Encapsulating his trysts with dyslexia, dyscalculia and ADHD through chaotic arrangements and bold abstract expressionism, Pallav Chander’s artworks have always been a visual representation of his life. His ongoing virtual show, The Organisation of Chaos, displayed by APRE Art House and curated by Prerna Jain and Ashwariya Khemka, is no different.
“My works are my subjective perceptions of the society, but not a judgement or a commentary on it. They don’t have a singular meaning, rather, open for viewers’ to draw their own interpretations,” says Chander, 30.
The Organisation..., he informs, has been curated to tell a story, “where at Chapter 1, I pay a tribute to my home”. As we move ahead, we encounter varied emotions, grief as well as greed, wherein the society is critiqued in the artist’s semiabstract works, “with a touch of satire”.
Chander is deeply inspired by Vincent van Gogh as is evident in his works that use bright, vivid colours and chaotic motifs to evoke raw emotions of inner disquiet and angst. “One must be genuine to his art, no matter what galleries or other artists say. I have seen many young artists bending towards others’ expectations. Not me,” he says. “Your own originality will keep you steady in the long run,” he adds. Born and brought up in Delhi to parents who are artists (his mom also taught at the Delhi College of Art), Chander was drawn to art since childhood, but “I was bad at painting, and this is what triggered me to learn the medium”.
After schooling (Apeejay and K R Mangalam), he flew to Birmingham City University, UK for his Bachelor of Art (BFA). “The teaching system there focuses on individuality. I had great teachers, but I learnt more from the student community. Since my mother was spending a lot of money on my education, I wanted to utilise every penny on learning more. The college helped me perfect myself.”
Back to Delhi in 2012 after completing his BFA, Chander began his professional journey “as an artist and a theatre actor-director-composer- writer”. As he says: “I have two parallel careers - painting and theatre. I have been into theatre since early childhood, and have trained under Amal Allana.”

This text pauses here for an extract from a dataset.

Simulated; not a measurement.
{"formula": "GaAl7N8", "space_group": "Cm", "property": "a dopant's or impurity's charge states, levels and formation energy", "of": {"defect": "interstitial As"}, "series": ["Guests between the atoms in GaAl7N8 (Cm)", "As between the atoms in different crystals"], "results": {"r²SCAN": {"method": {"name": "r²SCAN supercell at one k-point, searched from several starting structures in PBEsol, corrected for its size, and set against HSE06's band edges", "program": "VASP 6.6.1 for the supercells and the alignment of the band edges, and our DFT code for the host's permittivities, gap in HSE06 and competing phases, with our own scripts for the search, the relaxations and the size correction", "known_error": "As it's run here, against 10 measured levels of interstitials (all in Si or Ge), this method was 0.08 eV off on average, or 7% of the gap (18% at worst), where guessing mid-gap is 27% off. Any that it didn't find in the gap (2) count as at its edge. That passed our mark. The tests of the method as it's run here weren't blind: the calculation, and our rules for which values count, were refined after results on those cases had been seen, though nothing was fitted to them. Formation energies were checked only for 8 interstitial 3d metals in Si, and were 0.43 eV (16%) from measured ones on average, and mostly too low.", "formation_energies": "They are VASP's, and aren't shifted to our DFT code's, since no repeat in that code gave one. Only one of the host's elements is set by our DFT code's formation energy of the host. VASP's PAW files here are lighter, and on 247 binary compounds such files' formation energies differed from our DFT code's by 2% on average, but by up to 0.6 eV an ion in oxides."}, "values": {"stable_charges": null, "transition_levels": null, "formation_energy_with_fermi_level_at_valence_band_top_eV": null, "formation_energy_with_fermi_level_in_mid_gap_eV": null}}, "HSE06": {"method": {"name": "HSE06 supercell at one k-point, with the atoms relaxed from where r²SCAN left them after a search in PBEsol, and also from where the other hybrid did, and corrected for its size", "program": "Our DFT code, after the semilocal runs in VASP 6.6.1, with our own scripts for the search, the relaxations and the size correction", "known_error": "As it's run here, against 9 measured levels of interstitials (all in Si or Ge), this method was 0.13 eV off on average, or 12% of the gap (28% at worst), where guessing mid-gap is 26% off. Any that it didn't find in the gap (2) count as at its edge. That missed our pass mark, since it lacked over a fifth of the levels. It gave no value for 1 more. The tests of the method as it's run here weren't blind: the calculation, and our rules for which values count, were refined after results on those cases had been seen, though nothing was fitted to them."}, "values": {"stable_charges": null, "transition_levels": null}}, "DD-RSH-CAM": {"method": {"name": "DD-RSH-CAM supercell at one k-point, with the atoms relaxed from where r²SCAN left them after a search in PBEsol, and also from where the other hybrid did, and corrected for its size", "program": "Our DFT code, after the semilocal runs in VASP 6.6.1, with our own scripts for the search, the relaxations and the size correction", "known_error": "As it's run here, against 9 measured levels of interstitials (all in Si or Ge), this method was 0.23 eV off on average, or 20% of the gap (54% at worst), and mostly too high, where guessing mid-gap is 26% off. Any that it didn't find in the gap (2) count as at its edge. That missed our pass mark, since it lacked over a fifth of the levels. It gave no value for 1 more. The tests of the method as it's run here weren't blind: the calculation, and our rules for which values count, were refined after results on those cases had been seen, though nothing was fitted to them."}, "values": {"stable_charges": null, "transition_levels": null}}}, "agreement": "No functional gave this defect settled charges or levels, so there are none to compare.", "explaining_quantities": {"about": "These are for the first supercell, and the charges that came out stable, except those whose energy is only an estimate. Each functional relaxes from the last one's structure, and stops once it's predicted to gain under 8 meV more, so distances may be a few hundredths of an Å off its own minimum, or still the last one's. One k-point can split bonds that should be equal, by as much as 6% for a soft centre in a narrow gap, and so a splitting of that size doesn't show a real distortion. A guest's move off its site may be false too. Of 364 states in cubic crystals that ended on their sites in r²SCAN in two other supercells, one with four k-points, 33 lie over 0.1 Å off in a cell like this one, and three by 0.3 to 0.9 Å. Orbitals are Kohn–Sham ones at the supercell's one k-point, which misses the band edges, and count from that functional's own valence-band top with no correction for the cell's charge, so they aren't transition levels. The nearest atoms needn't all be bonded.", "host_band_edges_on_r²SCAN's_structure_with_the_mean_potentials_aligned": {"r²SCAN": {"valence_band_top_eV": 0.0, "conduction_band_bottom_eV": 4.48}, "HSE06": {"valence_band_top_eV": -0.63, "conduction_band_bottom_eV": 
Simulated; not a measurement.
{"formula": "SrNi2TeO6", "space_group": "R3", "property": "phonon spectrum", "method": {"name": "harmonic phonons by finite displacements in r²SCAN+U", "program": "The DFT code for the forces and phonopy 4.13 for the interpolation, with our own scripts for the force constants and sums", "known_error": "In our tests of r²SCAN on magnetic insulators, mostly with a U, the highest optical frequency at Γ, without any longitudinal shift, was typically 1% from the measured one and at worst 35% (17 crystals), and the entropy, which lacks the spins' part, up to 22% too low (4)."}, "notes": ["The force constants are from frozen waves at 4 distinct wavevectors, on a superlattice that is at least 10 Å across.", "The LO–TO splitting is from Born charges and ε∞ found by perturbation theory with PBEsol+U, on the crystal as relaxed in PBEsol+U, with a U of 6.2 eV on Ni, so the longitudinal modes and the highest frequency are less sure than the rest.", "The optical frequencies at Γ are without the shift of the longitudinal modes.", "The sums over the modes are given whether or not the crystal survives to each temperature, and leave out anharmonicity, thermal expansion and the spins' part.", "The forces are those of its calculated ferrimagnetic order at 0 K.", "An instability between the calculated wavevectors could be missed, as could a weak one to a uniform strain.", "The Debye temperature is that of a Debye spectrum with the same mean frequency, and can lie far from the usual one, which rests on the sound waves.", "The dispersion's lines are in the reciprocal axes of the conventional cell, and run from Γ up to the wave that doubles the primitive cell. A point with * is interpolated, which is least sure for the lowest branches, and can make a real mode imaginary. At ζ = 0 the longitudinal modes have their shift for that direction.", "Wavevectors q are in the reciprocal axes of the conventional cell.", "The values leave out spin–orbit coupling.", "The remaining notes are on the crystal's structure and ground state.", "In our tests on oxides of divalent Mn or Ni, the gap in r²SCAN with a U was mostly too narrow, by up to 1.8 eV.", "r²SCAN+U can choose the wrong magnetic order, or give one to a crystal that really has none."], "values": {"has_imaginary_modes": false, "highest_frequency_cm-1": 705, "optical_frequencies_at_gamma_cm-1": [125, 171, 171, 190, 192, 192, 234, 234, 236, 268, 268, 330, 346, 346, 346, 384, 403, 403, 497, 497, 528, 580, 580, 632, 632, 642, 698], "highest_longitudinal_frequency_at_gamma_cm-1": 703, "frequencies_at_zone_boundary_cm-1": {"q = (1/2, 0, 1/2)": [68, 97, 101, 121, 143, 172, 177, 186, 200, 219, 231, 237, 273, 290, 306, 324, 351, 365, 381, 422, 436, 504, 512, 564, 586, 616, 619, 644, 664, 697], "q = (0, 1/2, 1)": [78, 82, 110, 133, 143, 159, 173, 188, 199, 214, 226, 233, 290, 291, 302, 328, 342, 355, 400, 414, 442, 515, 528, 558, 590, 606, 620, 639, 659, 696], "q = (0, 0, 3/2)": [90, 90, 95, 118, 118, 176, 184, 198, 198, 234, 234, 238, 282, 282, 307, 338, 338, 354, 404, 404, 427, 502, 502, 571, 571, 611, 636, 636, 667, 705]}, "dispersion_cm-1": {"(ζ, 0, 0)": {"ζ = 0": [0, 0, 0, 125, 171, 178, 190, 192, 192, 234, 236, 242, 268, 273, 330, 346, 346, 351, 384, 403, 439, 497, 528, 562, 580, 589, 632, 642, 675, 698], "ζ = 3/4*": [75, 84, 104, 134, 147, 155, 169, 187, 198, 226, 234, 247, 277, 288, 320, 324, 335, 360, 399, 412, 433, 505, 515, 569, 581, 600, 629, 645, 662, 699], "ζ = 3/2": [78, 82, 110, 133, 143, 159, 173, 188, 199, 214, 226, 233, 290, 291, 302, 328, 342, 355, 400, 414, 442, 515, 528, 558, 590, 606, 620, 639, 659, 696]}, "(ζ, ζ, 0)": {"ζ = 0": [0, 0, 0, 125, 171, 178, 190, 192, 192, 234, 236, 242, 268, 273, 330, 346, 346, 351, 384, 403, 439, 497, 528, 562, 580, 589, 632, 642, 675, 698], "ζ = 1/3*": [83, 93, 107, 122, 143, 160, 166, 187, 206, 219, 224, 243, 276, 291, 302, 333, 338, 363, 394, 419, 439, 508, 520, 555, 598, 611, 618, 645, 657, 696], "ζ = 1/2": [78, 82, 110, 133, 143, 159, 173, 188, 199, 214, 226, 233, 290, 291, 302, 328, 342, 355, 400, 414, 442, 515, 528, 558, 590, 606, 620, 639, 659, 696]}, "(0, 0, ζ)": {"ζ = 0": [0, 0, 0, 131, 171, 171, 192, 192, 198, 234, 234, 268, 268, 273, 330, 346, 346, 347, 403, 403, 411, 497, 497, 580, 580, 612, 632, 632, 662, 703], "ζ = 3/4*": [54, 57, 90, 131, 144, 149, 192, 193, 202, 233, 234, 259, 271, 282, 322, 331, 348, 354, 398, 408, 420, 497, 501, 573, 579, 611, 630, 637, 665, 704], "ζ = 3/2": [90, 90, 95, 118, 118, 176, 184, 198, 198, 234, 234, 238, 282, 282, 307, 338, 338, 354, 404, 404, 427, 502, 502, 571, 571, 611, 636, 636, 667, 705]}}, "density_of_states": {"bin_width_cm-1": 40, "percent_of_modes": [0, 4, 7, 8, 11, 9, 5, 7, 9, 4, 7, 0, 5, 3, 6, 6, 6, 3]}, "mean_frequency_cm-1": 350, "mean_frequency_by_element_cm-1": {"Sr": 149, "Ni": 210, "Te": 253, "O": 447}, "debye_temperature_of_the_mean_frequency_K": 672, "widest_gap_cm-1": 54, "branch_groups": [{"branches": 14, "range_cm-1": [0, 292], "kinetic_energy_percent": {"Ni": 39, "O": 26, "Sr": 20, "Te": 15}}, {"branches": 4, "range_cm-1": [301, 367], "kinetic_energy_percent": {"O": 83}}, {"branches": 3, "range_cm-1": [378, 442], "kinetic_energy_percent": {"O": 89}}, {"branches": 2, "range_cm-1": [496, 528], "kinetic_energy_percent": {"O": 88}}, {"branches": 6, "range_cm-1": [553, 675], "kinetic_energy_percent": {"O": 95}}, {"branches": 1, "range_cm-1": [696, 705], "kinetic_energy_percent": {"O": 97}}], "zero_point_energy_meV_per_atom": 65.1, "vibrational_free_energy_meV_per_atom": {"50 K": 65, "100 K": 63, "200 K": 54, "298 K": 38, "600 K": -49, "1000 K": -220}, "vibrational_entropy_J_per_K_mol_atoms": {"50 K": 1.2, "100 K": 4.7, "200 K": 12.7, "298 K": 19.7, "600 K": 34.7, "1000 K": 46.9}, "isochoric_heat_capacity_J_per_K_mol_atoms": {"50 K": 2.8, "100 K": 7.9, "200 K": 15.3, "298 K": 19.2, "600 K": 23.2, "1000 K": 24.3}, "isochoric_specific_heat_at_298_K_J_per_g_K": 0.449, "mean_on_site_force_constant_N_per_m": {"Sr": 152, "Ni": 177, "Te": 688, "O": 214}, "rms_displacement_along_one_axis_at_298_K_Å": {"Sr": 0.085, "Ni": 0.073, "Te": 0.058, "O": 0.082}, "rms_displacement_along_one_axis_at_0_K_Å": {"Sr": 0.04, "Ni": 0.04, "Te": 0.028, "O": 0.055}, "rms_displacement_by_axis_at_298_K_Å": {"Sr": {"c": 0.092, "perpendicular to c": 0.081}, "Ni": {"c": 0.076, "perpendicular to c": 0.071}, "Te": {"c": 0.059, "perpendicular to c": 0.057}, "O": {"c": 0.084, "perpendicular to c": 0.081}}}, "structure": {"cell": {"a": 5.341, "c": 14.551}, "sites": [["Sr", "3a", 0, 0, 0], ["Ni", "3a", 0, 0, 0.2124], ["Ni", "3a", 0, 0, 0.7237], ["Te", "3a", 0, 0, 0.5262], ["O", "9b", 0.0016, 0.6808, 0.462], ["O", "9b", 0.1, 0.3633, 0.281]], "relaxed_in": "r²SCAN+U (U = 2.4 eV on Ni)", "starting_structure": "a calculated one from the Open Quantum Materials Database"}, "ground_state": {"method": "r²SCAN+U", "program": "dft", "energy_above_hull_meV_per_atom": 67, "magnetic_order": "ferrimagnetic"}, "notes_on_the_results": {"notes": ["The zone's boundary is listed only where a wave doubles the cell. The softest mode there has 36% of its kinetic energy on Sr, 29% on O, 20% on Te and 16% on Ni. O moves furthest.", "The remaining notes are on the crystal's structure and ground state.", "The crystal lies 67 meV per atom above another structure of this formula, one from our own calculations in space group C2/m.", "Its opposed Ni moments are equal, as in an antiferromagnet, and it counts as ferrimagnetic only because no symmetry relates their sites."]}, "run_times": {"this_property": ["r²SCAN+U single point, 21 runs (10 atoms, 128 k-points, spin-polarised): 22 to 58 s each on 4 vCPUs (AMD EPYC), summing to 13 min.", "r²SCAN+U single point, 72 runs (20 atoms, 64 k-points, spin-polarised): 16 to 31 s each on 16 vCPUs (AMD EPYC), summing to 29 min.", "PBEsol+U single point, 2 runs (10 atoms, spin-polarised): 11 s (98 k-points) and 19 s (7×7×7 k-mesh) on 4 vCPUs (AMD EPYC).", "PBEsol+U relaxation (10 atoms, 98 k-points, spin-polarised, 6 steps): 16 s on 4 vCPUs (AMD EPYC).", "PBEsol+U single point with band energies (10 atoms, 7×7×7 k-mesh, bands at 92 k-points, spin-polarised): 14 s on 16 vCPUs (AMD EPYC).", "PBEsol+U single point with band energies (10 atoms, 7×7×7 k-mesh, bands at 33 k-points, spin-polarised): 26 s on 4 vCPUs (AMD EPYC).", "PBEsol+U DFPT permittivity and Born charges with their ground state (10 atoms, 5×5×5 k-mesh, further k-points of its own for the field's response, spin-polarised): 27 s on 16 vCPUs (AMD EPYC).", "phonopy, phonon spectrum and thermal properties from given force constants (10 atoms): 5 s on 4 vCPUs (Intel Xeon).", "phonopy, phonon density of states from given force constants (10 atoms): 3 s on 4 vCPUs (Intel Xeon).", "phonopy, phonon dispersion from given force constants (10 atoms): 1 s on 4 vCPUs (Intel Xeon).", "Together these used 8.8 vCPU-hours."]}}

Chander organises annual plays for city schools. “But I don’t write those because I am dyslexic, so I speak and my friends’ put it down in words.” He has had numerous g roup shows across the country and the UK. A recipient of the Junior Fellowship by the Indian Ministry of Culture (2019), he has had three solo shows so far, Decoding A Dyslexic Mind at Visual Art Gallery, New Delhi (2014) and Life Must Have Its Mysteries at Art4All Gallery, New Delhi (2017) and Tomorrow Belongs to Me (2019) at Alliance Francaise. For Chander, theatre and painting are not separate airtight compartments. “I treat my canvas like an extension of my stage, by painting layers upon layers, and compose my painting as though I am directing a play,” he says.